Performance Improvement

  • Abstract

    • one-sentence TL;DR,
    • 2-3 sentences for the motivation and key ideas of the baseline work (add a citation),
    • a few sentences summary of the implementation challenges and your approaches, and
    • 1-2 sentences summary of the experimental results.
    • In the end, add “Code is available at: {link}.”
  • Introduction

    • What is the motivation for the baseline work? Why is it important to solve the problem? What would be the potential impacts of this work in the research field, or what would be the potential applications?
    • What is the problem setup the baseline work introduces? (Add a citation of the baseline work.) What are the input and desired output? What are the given information in the training time and the given assumptions? What are the main ideas of the baseline work to solve the problem?
    • What are the key challenges in implementing the proposed method? Does the framework include some components that are not implemented in public libraries (e.g., PyTorch, PyTorch3D)? Do you implement some components from scratch without the public libraries? (Using CUDA?) Is the framework complicated with lots of components? Are there technical details hidden in the paper/code? Doesn't the authors provide their code or datasets? Does the authors' code even not reproduce the results in the paper? Is the network training tricky or unstable? Or, do you improve the baseline work?

--------

Task instructions:
a - In one to three sentences, explain what the abstract should contain, from its opening item to its closing line, according to the outline of the abstract and introduction above.
b - State whether each of these statements agrees with the outline of the abstract and introduction, answering yes or no and quoting the deciding words: (i) The TL;DR in the abstract is one sentence long. (ii) The summary of the experimental results in the abstract takes up 4-5 sentences. (iii) A citation of the baseline work is to be added where the introduction covers the problem setup.

Data listing:
--------

First-principles data

Mo3NbSe6Te2 (P3m1, #156), +1.6% equibiaxial strain in (0001) / rev-vdW-DF2 / mean atomic volume: 23 Å³ per atom
Ge3SSe3Te2 (P3m1, #156), -3.6% equibiaxial strain in (0001) / HSE06+D3(BJ) / electronic density of states near the Fermi level (within about 0.2 eV): 0.381 states/eV per atom
CoCdSe2 (P-4m2, #115) / rVV10 (remark: not the ground state; without LO-TO splitting) / highest-frequency Γ mode without LO–TO splitting: 192 cm^-1
Sb3Ga2N5 (I-4m2) / GGA-PBEsol / electronic density of states near the Fermi level (within about 0.2 eV): 0.211 states/eV per atom
ZnSnMg2O4 (P2/m, #10) / r²SCAN (remark: doubtful) / effective mass of electrons: 0.48 m₀
NiPt4RuSi4 (Amm2, #38), with the lattice vectors of RuPt4NiGe4 / GGA-PBEsol / B_0: 150 GPa
Li4YSc3Te8 (C2/m) / HISS+SOC / calculated minimum vertical band gap: 1.264 eV / harmonic average of the effective mass of holes over crystal directions: 0.240 m₀
HgMn5S4Se2 (P3m1, #156), with the lattice vectors of Cd5HgS4Se2 / r²SCAN / total magnetic moment per atom: 2.1 μB/atom
Zr2CrAg (P4/mmm) / MACE-MPA-0 (machine-learned potential) (remark: doubtful: it relaxed to a cell whose proportions differ from the given one's by over 8%; without LO-TO splitting) / highest-frequency Γ mode without LO–TO splitting: 212 cm^-1
C18H10Cl2N2O4 (P21/c, #14), at 4 GPa / r2SCAN+D3(BJ) / unit-cell parameter a: 11.89 Å / cell length b: 3.385 Å / unit-cell parameter c: 17.09 Å / ρ_calc: 2.075 g/cm^3 / average nearest-neighbor distance ⟨d_NN⟩: 1.199 Å / ΔV/V_0: -13.66 %
AlPbMn2 (P4/mmm, #123) / MACE-MPA-0 (machine-learned potential) (remark: doubtful: it relaxed to a cell whose proportions differ from the given one's by over 8%) / G_VRH: 11.54 GPa / modulus of elasticity (Hill average): 32.80 GPa / C11: 73.11 GPa / C12: 63.22 GPa / C13: 63.85 GPa / C33: 103.6 GPa
ordered Sr0.5Ca0.5S0.5Se0.5 (R3m, #160) / HSE / calculated minimum vertical band gap: 3.887 eV
γ-trigermanium tetranitride (Fd-3m, #227), -1.6% equibiaxial strain in (110) / HSE / calculated minimum vertical band gap: 3.471 eV / median energy of optical transitions: 10.06 eV / energy relative to the unstrained structure: 10.20 meV atom⁻¹ / direction-averaged in-plane stress σ_ip (positive for tension): -10.46 GPa
diantimony tritelluride (Sb2Te3), 2D form / r²SCAN / EA: 4.1 eV
Al6P2AsSb3 (P3m1, #156) / r²SCAN / formation energy per atom: -0.4 eV/atom
AlGa2B2P5 (R3m, #160), R3m site ordering, fraction of unlike pairs = 43% / HSE / calculated band-gap energy: 1.5 eV
PbSnLa4O10 (P2/m, #10), +3% [010] uniaxial strain / r2SCAN+rVV10 / mean atomic volume: 14 Å³ per atom
Na5HF4 (C2/m, #12), +0.5% equibiaxial strain in (010) / HSE / mean atomic volume: 13 Å³ per atom
PtPd2Ga (P4/mmm) / GGA-PBEsol / formation energy per atom: -0.5 eV/atom
Cu2BiMnSe4 (I-42m), on the lattice of Cu2InMnSe4 / GGA-PBEsol / total magnetic moment per atom: 0.5 μB/atom
Cu3AgGa5 (I-4m2) / PET-OMAD-S (machine-learned potential) (remark: without LO-TO splitting) / highest-frequency Γ mode without LO–TO splitting: 232 cm^-1
MnCr6Ga6 (Immm) / r²SCAN / unit-cell parameter a: 4.946 Å / cell length b: 8.557 Å / unit-cell parameter c: 8.571 Å / ρ_calc: 7.189 g/cm^3 / average nearest-neighbor distance ⟨d_NN⟩: 2.518 Å
Si5CSn4 (R3m, #160) / DFT-LDA / electronic density of states near the Fermi level (within about 0.2 eV): 0.079 states/eV per atom
Ag3TlHfS4 (P-43m) / BEEF-vdW (remark: without LO-TO splitting) / highest-frequency Γ mode without LO–TO splitting: 373 cm^-1
Sr2Au2InGa5 (C2) / BLYP / mean atomic volume: 25 Å³ per atom
stannous selenide (SnSe) (I4/m, #87), +1.6% equibiaxial strain in (001) / GGA-PBEsol / mean atomic volume: 32 Å³ per atom; vs measured: unstrained SnSe (Fm-3m): volume 27.27 Å³/atom (diffraction)
GeTiO3 (P4mm), at 4 GPa / HSEsol / calculated minimum vertical band gap: 3.982 eV / harmonic average of the effective mass of holes over crystal directions: 0.568 m₀
CuNi2Ca2 (Immm, #71) / DFT-LDA / electronic density of states near the Fermi level (within about 0.2 eV): 0.483 states/eV per atom
SnCuSb2 (I-42d, #122) / GGA-PBEsol / electronic density of states near the Fermi level (within about 0.2 eV): 0.509 states/eV per atom
Pd2Pt2Ba2Sb3 (I-4m2, #119) / PET-MAD-S 1.6 (machine-learned potential) / C44: 25.69 GPa / Poisson's ratio from the Hill-averaged bulk and shear moduli: 0.347 / longitudinal wave speed c_L in a polycrystal: 3.610 km s⁻¹ / v_t (polycrystal): 1.748 km s⁻¹ / θ_D from the mean sound velocity: 198.5 K
lithium orthoantimonate (Li3SbO4) (I4/mmm, #139), with the lattice vectors of Li3UO4 / TM / calculated minimum vertical band gap: 1.975 eV
CdZrSi2O7 (C2) / M08-SO / calculated minimum vertical band gap: 8.533 eV / median energy of optical transitions: 15.46 eV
Computed values

SG4 predicts that Y2Zn3Al (Cm) has a density of states within about 0.2 eV of the Fermi energy of 0.556 states/eV per atom.

PBEsol gives rhombohedral calcium mercury selenide CaHgSe<sub>2</sub> (No. 166) a reciprocal of the direction-averaged inverse hole effective mass of 0.353 mₑ.

r2SCAN+D3(BJ) predicts that monoclinic barium strontium calcium oxide Ba<sub>2</sub>SrCaO<sub>4</sub> (No. 10) (+5.4% shear deformation between [100] and [010]) has a strain energy per atom of 7.439 meV/atom and a tangential stress of 2.445 GPa.

PBEsol gives alpha-PbO2 (Pbcn) a lowest ω<sub>opt</sub>(Γ) (< 0 if imaginary) of 77.73 cm^-1.

SOGGA gives monoclinic yttrium scandium oxide YScO<sub>4</sub> (No. 8) (+1% biaxial strain parallel to (010)) a theoretical band gap of 3.42 eV.

PET-OMat-S (machine-learned potential) predicts that hexagonal tin silicide SnSi<sub>3</sub> (No. 187) (-0.5% [0001] uniaxial strain) has an average lattice thermal conductivity at 300 K of 32.30 W/m·K, a phonon thermal conductivity perpendicular to the c-axis at 300 K of 38.76 W/m·K, a lattice thermal conductivity in the c direction at 300 K of 19.38 W/m·K and an orientation-averaged phonon thermal conductivity at 300 K for isotopically pure material of 35.01 W/m·K.

r2SCAN gives orthorhombic C1 N3 Nb4 (No. 25) an e-ph coupling constant of 0.240 and a mean free path of electrons at 300 K of 7.247 nm.

OFR2 gives monoclinic rubidium thallium indium chloride RbTlIn<sub>2</sub>Cl<sub>4</sub> (No. 10) (+2.4% biaxial strain parallel to (010)) a V/N of 32.6 Å^3/atom.

PBEsol predicts that HfCuGe (P63/mmc) has a lowest ω<sub>opt</sub>(Γ) (< 0 if imaginary) of 61.77 cm^-1.

optB88-vdW gives orthorhombic S1 Sb2 Sc3 (No. 71) (remark: doubtful: it includes the strain energy of another functional's geometry) a ΔE<sub>f</sub> of -1.31 eV atom⁻¹.

PET-OMat-S (machine-learned potential) gives trigonal lanthanum scandium indium nitride LaSc<sub>2</sub>In<sub>3</sub>N<sub>6</sub> (No. 156) a V/N of 13.3 Å^3/atom.

r2SCAN gives monoclinic calcium chromium nitride Ca<sub>2</sub>CrN<sub>2</sub> (No. 12) a theoretical band gap of 0.00 eV.

PBEsol gives monoclinic cadmium tin bismuth antimonide CdSnBiSb (No. 8) a density of states within about 0.4 eV of the Fermi energy of 0.300 states/eV per atom and a largest normal-mode wavenumber at the simulation cell's Brillouin-zone center of 163.6 cm^-1.

SG4 gives cubic palladium phosphide Pd<sub>2</sub>P (No. 225) a density of states within about 0.2 eV of the Fermi energy of 0.686 states/eV per atom, a mean Fermi velocity ⟨v<sub>F</sub>⟩ of 5.632 10⁵ m/s, an isotropic shear modulus μ (Hill approximation) of 42.51 GPa, a Hill-averaged Young's modulus of 118.5 GPa, a single-crystal elastic constant C11 of 238.2 GPa and a single-crystal elastic constant C12 of 160.4 GPa.

r2SCAN gives rhombohedral Ga1 In3 P2 Sb2 (No. 160) a density of states within about 0.2 eV of the Fermi energy of 0.023 states/eV per atom.

PBEsol gives NiAs-type TiSe (+1% biaxial strain parallel to (11-20)) a lowest ω<sub>opt</sub>(Γ) (< 0 if imaginary) of 170.2 cm^-1.

PBEsol predicts that TiPtCuAl (F-43m) has a ΔE<sub>f</sub> of -0.72 eV atom⁻¹.

DD-r2SCANH gives cubic Ge1 N8 Si5 (No. 216) a theoretical minimum vertical band gap of 5.502 eV.

MACE-MPA-0 (machine-learned potential) predicts that BaSrSnS4 (Ama2) has an isotropic shear modulus μ (Hill approximation) of 15.46 GPa, a Hill-averaged Young's modulus of 39.23 GPa, a largest normal-mode wavenumber at the simulation cell's Brillouin-zone center of 335.4 cm^-1, a Sr<sub>2</sub>SnS<sub>4</sub>–Ba<sub>2</sub>SnS<sub>4</sub> mixing energy (Ama2 endmembers as reference) of -1.814 meV/atom, a ν (Hill average) of 0.269 and a longitudinal sound speed in the polycrystalline material of 3.592 km s⁻¹.

PBEsol gives orthorhombic As1 Eu2 Fe4 P3 (No. 38) (fixed Eu<sub>2</sub>Pd<sub>4</sub>AsP<sub>3</sub> cell) (remark: doubtful) a density of states within about 0.2 eV of the Fermi energy of 1.384 states/eV per atom.

revTPSS gives tetragonal Co4 Mo1 Si6 W1 (No. 139) a density of states within about 0.4 eV of the Fermi energy of 0.719 states/eV per atom.

rev-vdW-DF2 gives CaMgAsCl (R-3m) a V/N of 24.4 Å^3/atom.

PET-OMat-S (machine-learned potential) gives tetragonal Co-Sn compound CoSn<sub>2</sub> (No. 140) a V/N of 18.6 Å^3/atom. Measurements on it find a volume of 18.42 Å³/atom (diffraction).

PET-OMat-S (machine-learned potential) gives trigonal magnesium lanthanum cobalt phosphide MgLaCo<sub>2</sub>P<sub>2</sub> (No. 164) a K<sub>0</sub> of 112 GPa.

--------

Task-by-task solutions:
a - The abstract should contain a one-sentence TL;DR, 2-3 sentences for the motivation and key ideas of the baseline work with a citation, a few sentences summarizing the implementation challenges and the approaches to them, and 1-2 sentences summarizing the experimental results. It should end with “Code is available at: {link}.”

b -
(i) Yes: "one-sentence TL;DR".
(ii) No: "1-2 sentences summary of the experimental results".
(iii) Yes: "What is the problem setup the baseline work introduces? (Add a citation of the baseline work.)"